→ **REQUIRED TASKS**:
1. According to the Mourvèdre text, what is the grape susceptible to?
2. List every grape that the Mourvèdre text names as part of the Bandol blend, including Mourvèdre itself.

→ **PROVIDED PASSAGE**:

Wine & Ratings

Mourvèdre

About Mourvèdre

Mourvèdre is a red variety known for the rich and meaty wines that it is a key component of, particularly those from the South of France, including the Rhône and Provence regions, and the Jumilla region of Spain. Wines are sometimes single-varietal, but Mourvèdre is also an elemental component of some fine blended wines, like Bandol, which is a blend of this grape, Grenache, Cinsault, Carignan and Syrah.

Mourvèdre’s small, thick-skinned berries are nearly black in the vineyard, ripening late and reaching high sugar levels under the right conditions. Wines can be, as a result, high in alcohol. Vines are hearty, with many leaves, offering good shade and, for experienced winemakers, the opportunity to define the grape’s outcome through mindful pruning.

This particular variety benefits tremendously from different types of vine training. Despite its late ripening, Mourvèdre has a short window for picking. Acidity declines rapidly after the grape has hit its peak ripeness, so it requires a watchful eye in the vineyard. Vines also require good irrigation and dry, warm weather, since the grape is susceptible to powdery mildew. Winemaking standards and practices leave a strong mark on the wines made from this grape.

→ **DATA SECTION**:
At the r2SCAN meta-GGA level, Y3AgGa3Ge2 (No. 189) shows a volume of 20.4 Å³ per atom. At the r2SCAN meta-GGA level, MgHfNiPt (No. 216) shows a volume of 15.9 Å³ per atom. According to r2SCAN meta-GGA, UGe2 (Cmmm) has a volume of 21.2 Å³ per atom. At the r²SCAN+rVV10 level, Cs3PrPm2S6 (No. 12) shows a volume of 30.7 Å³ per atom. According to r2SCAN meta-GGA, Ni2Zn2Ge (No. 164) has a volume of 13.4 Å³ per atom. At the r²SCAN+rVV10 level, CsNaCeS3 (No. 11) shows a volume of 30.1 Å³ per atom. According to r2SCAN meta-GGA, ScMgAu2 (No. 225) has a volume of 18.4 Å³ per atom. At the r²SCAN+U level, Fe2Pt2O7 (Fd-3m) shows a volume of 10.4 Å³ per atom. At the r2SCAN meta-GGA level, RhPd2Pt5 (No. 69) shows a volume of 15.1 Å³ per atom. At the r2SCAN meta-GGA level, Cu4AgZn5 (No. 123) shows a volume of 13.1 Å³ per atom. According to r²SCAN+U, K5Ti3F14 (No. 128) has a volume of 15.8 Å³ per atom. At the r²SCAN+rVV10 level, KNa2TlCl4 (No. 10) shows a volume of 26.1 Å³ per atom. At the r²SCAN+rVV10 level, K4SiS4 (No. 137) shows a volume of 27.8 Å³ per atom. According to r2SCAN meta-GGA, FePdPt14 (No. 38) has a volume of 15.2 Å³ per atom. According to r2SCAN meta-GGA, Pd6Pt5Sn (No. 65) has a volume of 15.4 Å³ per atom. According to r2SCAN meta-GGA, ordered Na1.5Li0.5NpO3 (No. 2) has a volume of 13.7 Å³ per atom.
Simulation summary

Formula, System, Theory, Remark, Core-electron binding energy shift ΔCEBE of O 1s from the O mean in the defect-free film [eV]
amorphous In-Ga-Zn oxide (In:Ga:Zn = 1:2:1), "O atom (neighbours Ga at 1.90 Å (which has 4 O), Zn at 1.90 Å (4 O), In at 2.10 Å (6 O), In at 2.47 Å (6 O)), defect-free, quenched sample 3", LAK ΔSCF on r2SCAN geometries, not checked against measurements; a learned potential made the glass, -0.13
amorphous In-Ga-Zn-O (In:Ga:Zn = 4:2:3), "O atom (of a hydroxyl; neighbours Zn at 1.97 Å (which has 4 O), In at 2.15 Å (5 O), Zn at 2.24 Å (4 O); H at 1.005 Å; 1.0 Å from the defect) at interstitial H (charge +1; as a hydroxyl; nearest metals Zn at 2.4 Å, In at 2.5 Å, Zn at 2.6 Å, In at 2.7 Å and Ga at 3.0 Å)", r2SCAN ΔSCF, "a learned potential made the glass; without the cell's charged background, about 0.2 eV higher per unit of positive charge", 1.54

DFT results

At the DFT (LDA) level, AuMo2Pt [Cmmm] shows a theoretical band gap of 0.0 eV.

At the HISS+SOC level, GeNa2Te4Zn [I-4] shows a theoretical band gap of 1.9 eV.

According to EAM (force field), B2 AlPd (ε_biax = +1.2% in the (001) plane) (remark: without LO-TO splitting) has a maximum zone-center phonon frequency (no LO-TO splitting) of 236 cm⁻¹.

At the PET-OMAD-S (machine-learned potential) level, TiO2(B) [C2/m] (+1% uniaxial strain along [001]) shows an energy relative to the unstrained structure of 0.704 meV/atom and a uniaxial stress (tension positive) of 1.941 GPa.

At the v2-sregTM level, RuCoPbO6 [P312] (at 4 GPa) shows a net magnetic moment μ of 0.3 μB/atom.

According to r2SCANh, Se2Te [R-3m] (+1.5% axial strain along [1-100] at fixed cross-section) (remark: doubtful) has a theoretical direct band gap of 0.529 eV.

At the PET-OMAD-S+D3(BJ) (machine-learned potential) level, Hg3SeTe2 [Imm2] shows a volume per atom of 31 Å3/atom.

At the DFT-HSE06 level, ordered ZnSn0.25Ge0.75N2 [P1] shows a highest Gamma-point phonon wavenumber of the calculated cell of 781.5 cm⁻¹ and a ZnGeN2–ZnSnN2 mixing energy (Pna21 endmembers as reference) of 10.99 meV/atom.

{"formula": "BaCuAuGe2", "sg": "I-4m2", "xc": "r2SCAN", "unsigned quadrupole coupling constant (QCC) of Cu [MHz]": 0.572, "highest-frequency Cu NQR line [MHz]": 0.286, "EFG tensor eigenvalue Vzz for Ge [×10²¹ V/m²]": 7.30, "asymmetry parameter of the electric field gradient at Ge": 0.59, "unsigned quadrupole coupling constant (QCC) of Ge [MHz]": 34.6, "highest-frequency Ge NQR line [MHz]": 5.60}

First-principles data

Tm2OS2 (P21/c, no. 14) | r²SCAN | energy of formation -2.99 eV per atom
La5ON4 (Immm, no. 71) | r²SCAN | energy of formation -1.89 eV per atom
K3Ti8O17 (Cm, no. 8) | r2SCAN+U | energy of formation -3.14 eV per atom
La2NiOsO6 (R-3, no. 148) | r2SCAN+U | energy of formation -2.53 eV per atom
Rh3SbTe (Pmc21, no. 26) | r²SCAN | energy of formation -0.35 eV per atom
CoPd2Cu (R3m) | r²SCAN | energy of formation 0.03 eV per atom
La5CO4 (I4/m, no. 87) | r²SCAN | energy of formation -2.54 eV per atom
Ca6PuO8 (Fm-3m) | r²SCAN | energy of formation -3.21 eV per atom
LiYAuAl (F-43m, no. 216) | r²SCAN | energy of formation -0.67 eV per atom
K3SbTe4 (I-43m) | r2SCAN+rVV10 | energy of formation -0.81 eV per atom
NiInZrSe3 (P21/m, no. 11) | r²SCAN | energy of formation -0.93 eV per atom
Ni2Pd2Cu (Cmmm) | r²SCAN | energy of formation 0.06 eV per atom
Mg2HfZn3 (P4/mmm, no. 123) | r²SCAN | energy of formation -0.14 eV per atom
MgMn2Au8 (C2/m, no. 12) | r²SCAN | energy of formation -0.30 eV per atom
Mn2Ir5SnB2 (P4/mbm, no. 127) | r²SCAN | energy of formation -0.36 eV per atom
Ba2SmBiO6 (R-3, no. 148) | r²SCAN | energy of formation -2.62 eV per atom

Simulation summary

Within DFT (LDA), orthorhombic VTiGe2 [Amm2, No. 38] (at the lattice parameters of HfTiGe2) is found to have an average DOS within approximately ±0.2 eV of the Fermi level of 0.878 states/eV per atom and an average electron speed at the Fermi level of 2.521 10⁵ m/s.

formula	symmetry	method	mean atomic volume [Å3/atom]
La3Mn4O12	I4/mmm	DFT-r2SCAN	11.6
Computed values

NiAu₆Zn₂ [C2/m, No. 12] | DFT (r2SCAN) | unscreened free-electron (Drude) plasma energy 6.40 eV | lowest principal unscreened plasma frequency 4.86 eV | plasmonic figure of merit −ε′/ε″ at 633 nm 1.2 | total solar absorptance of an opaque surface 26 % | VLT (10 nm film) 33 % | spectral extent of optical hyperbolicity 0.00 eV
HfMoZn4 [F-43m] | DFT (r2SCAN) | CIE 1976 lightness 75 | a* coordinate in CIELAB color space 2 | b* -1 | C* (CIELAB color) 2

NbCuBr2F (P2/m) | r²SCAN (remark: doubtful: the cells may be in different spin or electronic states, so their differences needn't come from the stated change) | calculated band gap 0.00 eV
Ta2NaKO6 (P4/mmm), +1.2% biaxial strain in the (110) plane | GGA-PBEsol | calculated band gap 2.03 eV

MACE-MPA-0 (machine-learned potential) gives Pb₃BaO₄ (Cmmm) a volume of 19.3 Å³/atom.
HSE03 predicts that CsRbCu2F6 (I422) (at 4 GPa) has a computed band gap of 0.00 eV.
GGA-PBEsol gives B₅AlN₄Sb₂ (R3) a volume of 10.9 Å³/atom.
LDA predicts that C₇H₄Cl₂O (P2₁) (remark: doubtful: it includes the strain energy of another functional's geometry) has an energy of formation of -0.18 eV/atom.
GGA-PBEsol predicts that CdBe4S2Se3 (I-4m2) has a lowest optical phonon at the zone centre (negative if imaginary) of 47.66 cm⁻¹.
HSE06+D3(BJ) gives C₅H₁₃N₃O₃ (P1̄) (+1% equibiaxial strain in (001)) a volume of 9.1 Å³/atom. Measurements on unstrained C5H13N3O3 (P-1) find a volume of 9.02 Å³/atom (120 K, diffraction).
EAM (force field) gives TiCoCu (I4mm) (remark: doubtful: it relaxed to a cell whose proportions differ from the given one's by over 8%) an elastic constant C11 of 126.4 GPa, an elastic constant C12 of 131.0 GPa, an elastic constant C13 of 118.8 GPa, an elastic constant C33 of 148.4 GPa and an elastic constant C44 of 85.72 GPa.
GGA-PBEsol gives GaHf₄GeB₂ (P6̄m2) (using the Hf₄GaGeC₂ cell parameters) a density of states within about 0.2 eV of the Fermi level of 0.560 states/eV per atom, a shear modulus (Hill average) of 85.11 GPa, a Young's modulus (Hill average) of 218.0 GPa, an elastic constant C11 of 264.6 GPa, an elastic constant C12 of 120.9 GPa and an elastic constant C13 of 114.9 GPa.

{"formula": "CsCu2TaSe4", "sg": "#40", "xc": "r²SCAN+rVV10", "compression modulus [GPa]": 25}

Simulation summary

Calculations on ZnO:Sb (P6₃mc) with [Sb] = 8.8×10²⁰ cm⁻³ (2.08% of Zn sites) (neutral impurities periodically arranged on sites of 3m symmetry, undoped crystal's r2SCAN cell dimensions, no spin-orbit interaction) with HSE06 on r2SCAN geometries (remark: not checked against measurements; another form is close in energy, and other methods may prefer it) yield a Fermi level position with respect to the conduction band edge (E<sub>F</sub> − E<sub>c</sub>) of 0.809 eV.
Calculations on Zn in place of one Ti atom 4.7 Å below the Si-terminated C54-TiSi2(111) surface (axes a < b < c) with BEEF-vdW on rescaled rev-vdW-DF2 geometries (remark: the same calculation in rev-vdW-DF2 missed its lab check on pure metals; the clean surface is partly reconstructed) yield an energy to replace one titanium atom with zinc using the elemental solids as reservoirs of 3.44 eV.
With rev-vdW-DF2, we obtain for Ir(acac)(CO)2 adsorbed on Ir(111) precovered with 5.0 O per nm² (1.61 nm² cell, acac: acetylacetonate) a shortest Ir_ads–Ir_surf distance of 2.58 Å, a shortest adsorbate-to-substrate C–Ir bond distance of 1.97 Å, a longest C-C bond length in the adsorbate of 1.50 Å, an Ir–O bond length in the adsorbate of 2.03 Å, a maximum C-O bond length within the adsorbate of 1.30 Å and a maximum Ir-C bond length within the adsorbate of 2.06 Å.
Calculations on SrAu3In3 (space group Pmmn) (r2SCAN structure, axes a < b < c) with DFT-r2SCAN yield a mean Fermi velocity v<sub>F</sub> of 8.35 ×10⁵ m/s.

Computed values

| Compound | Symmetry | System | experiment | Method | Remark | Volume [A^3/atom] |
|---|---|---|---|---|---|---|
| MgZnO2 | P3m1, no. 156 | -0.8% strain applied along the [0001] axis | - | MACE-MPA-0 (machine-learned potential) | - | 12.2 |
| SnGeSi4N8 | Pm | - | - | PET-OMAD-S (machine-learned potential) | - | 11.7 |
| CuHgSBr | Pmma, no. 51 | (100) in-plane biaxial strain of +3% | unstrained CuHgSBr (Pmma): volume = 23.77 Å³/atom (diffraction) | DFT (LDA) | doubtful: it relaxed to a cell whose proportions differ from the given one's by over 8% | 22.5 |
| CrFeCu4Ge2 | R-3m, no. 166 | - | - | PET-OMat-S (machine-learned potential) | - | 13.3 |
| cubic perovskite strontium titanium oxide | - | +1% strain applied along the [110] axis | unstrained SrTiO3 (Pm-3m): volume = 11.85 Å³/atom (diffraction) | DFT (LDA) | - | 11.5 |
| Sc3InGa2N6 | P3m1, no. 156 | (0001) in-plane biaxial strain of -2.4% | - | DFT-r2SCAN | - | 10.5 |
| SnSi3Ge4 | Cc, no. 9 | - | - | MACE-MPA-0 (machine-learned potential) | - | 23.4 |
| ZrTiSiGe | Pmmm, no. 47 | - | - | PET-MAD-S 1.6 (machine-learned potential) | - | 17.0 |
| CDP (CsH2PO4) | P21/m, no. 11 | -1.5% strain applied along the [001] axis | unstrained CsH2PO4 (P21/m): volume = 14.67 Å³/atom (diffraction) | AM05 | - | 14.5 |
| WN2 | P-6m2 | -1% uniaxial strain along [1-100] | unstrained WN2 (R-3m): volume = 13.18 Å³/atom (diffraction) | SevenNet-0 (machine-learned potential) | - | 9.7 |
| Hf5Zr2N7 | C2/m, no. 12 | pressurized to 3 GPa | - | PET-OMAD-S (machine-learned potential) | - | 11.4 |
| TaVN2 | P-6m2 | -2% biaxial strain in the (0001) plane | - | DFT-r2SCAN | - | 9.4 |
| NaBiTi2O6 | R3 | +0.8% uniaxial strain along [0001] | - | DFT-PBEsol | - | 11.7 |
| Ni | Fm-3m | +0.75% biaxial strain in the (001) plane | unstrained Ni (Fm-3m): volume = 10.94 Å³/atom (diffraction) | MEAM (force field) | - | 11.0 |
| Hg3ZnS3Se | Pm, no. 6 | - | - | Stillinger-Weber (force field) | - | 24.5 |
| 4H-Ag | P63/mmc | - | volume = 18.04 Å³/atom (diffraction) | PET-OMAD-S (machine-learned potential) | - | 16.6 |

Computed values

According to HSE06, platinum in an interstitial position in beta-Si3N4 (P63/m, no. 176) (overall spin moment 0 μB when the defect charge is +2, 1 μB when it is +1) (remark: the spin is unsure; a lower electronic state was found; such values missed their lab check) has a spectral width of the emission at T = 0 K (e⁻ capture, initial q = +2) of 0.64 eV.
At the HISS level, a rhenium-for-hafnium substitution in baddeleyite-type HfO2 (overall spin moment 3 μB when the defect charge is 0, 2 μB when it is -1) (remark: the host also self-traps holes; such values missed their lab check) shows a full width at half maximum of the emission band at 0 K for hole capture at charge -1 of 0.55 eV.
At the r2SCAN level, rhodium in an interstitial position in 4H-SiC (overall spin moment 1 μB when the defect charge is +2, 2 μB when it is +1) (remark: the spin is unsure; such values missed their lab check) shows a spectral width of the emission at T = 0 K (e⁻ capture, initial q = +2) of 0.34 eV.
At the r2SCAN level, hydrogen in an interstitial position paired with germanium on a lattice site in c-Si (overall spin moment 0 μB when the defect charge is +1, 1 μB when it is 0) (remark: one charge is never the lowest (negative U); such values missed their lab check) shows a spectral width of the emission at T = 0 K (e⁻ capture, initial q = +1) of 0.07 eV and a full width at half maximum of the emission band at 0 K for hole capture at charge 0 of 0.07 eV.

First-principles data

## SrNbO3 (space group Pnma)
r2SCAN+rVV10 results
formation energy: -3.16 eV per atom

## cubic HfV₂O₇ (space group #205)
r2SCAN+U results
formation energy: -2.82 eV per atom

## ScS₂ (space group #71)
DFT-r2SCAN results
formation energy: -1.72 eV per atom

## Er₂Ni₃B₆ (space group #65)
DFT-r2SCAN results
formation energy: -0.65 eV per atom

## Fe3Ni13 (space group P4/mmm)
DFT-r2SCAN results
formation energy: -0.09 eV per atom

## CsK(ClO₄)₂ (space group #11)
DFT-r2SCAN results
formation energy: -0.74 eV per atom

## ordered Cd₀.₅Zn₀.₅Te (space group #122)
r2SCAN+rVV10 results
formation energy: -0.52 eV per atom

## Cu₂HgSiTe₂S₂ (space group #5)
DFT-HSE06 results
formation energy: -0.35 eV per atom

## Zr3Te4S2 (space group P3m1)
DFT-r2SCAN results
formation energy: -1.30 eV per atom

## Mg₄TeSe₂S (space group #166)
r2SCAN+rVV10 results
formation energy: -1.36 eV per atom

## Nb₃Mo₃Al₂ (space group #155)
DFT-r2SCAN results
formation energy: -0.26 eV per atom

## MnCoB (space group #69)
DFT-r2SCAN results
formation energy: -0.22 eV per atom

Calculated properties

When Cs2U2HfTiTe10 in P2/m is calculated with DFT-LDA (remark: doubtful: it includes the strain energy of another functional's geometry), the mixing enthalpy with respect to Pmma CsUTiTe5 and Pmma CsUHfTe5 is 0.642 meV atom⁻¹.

→ **RESPONSES TO THE EXERCISE**:
1. Powdery mildew.

2. Mourvèdre, Grenache, Cinsault, Carignan and Syrah.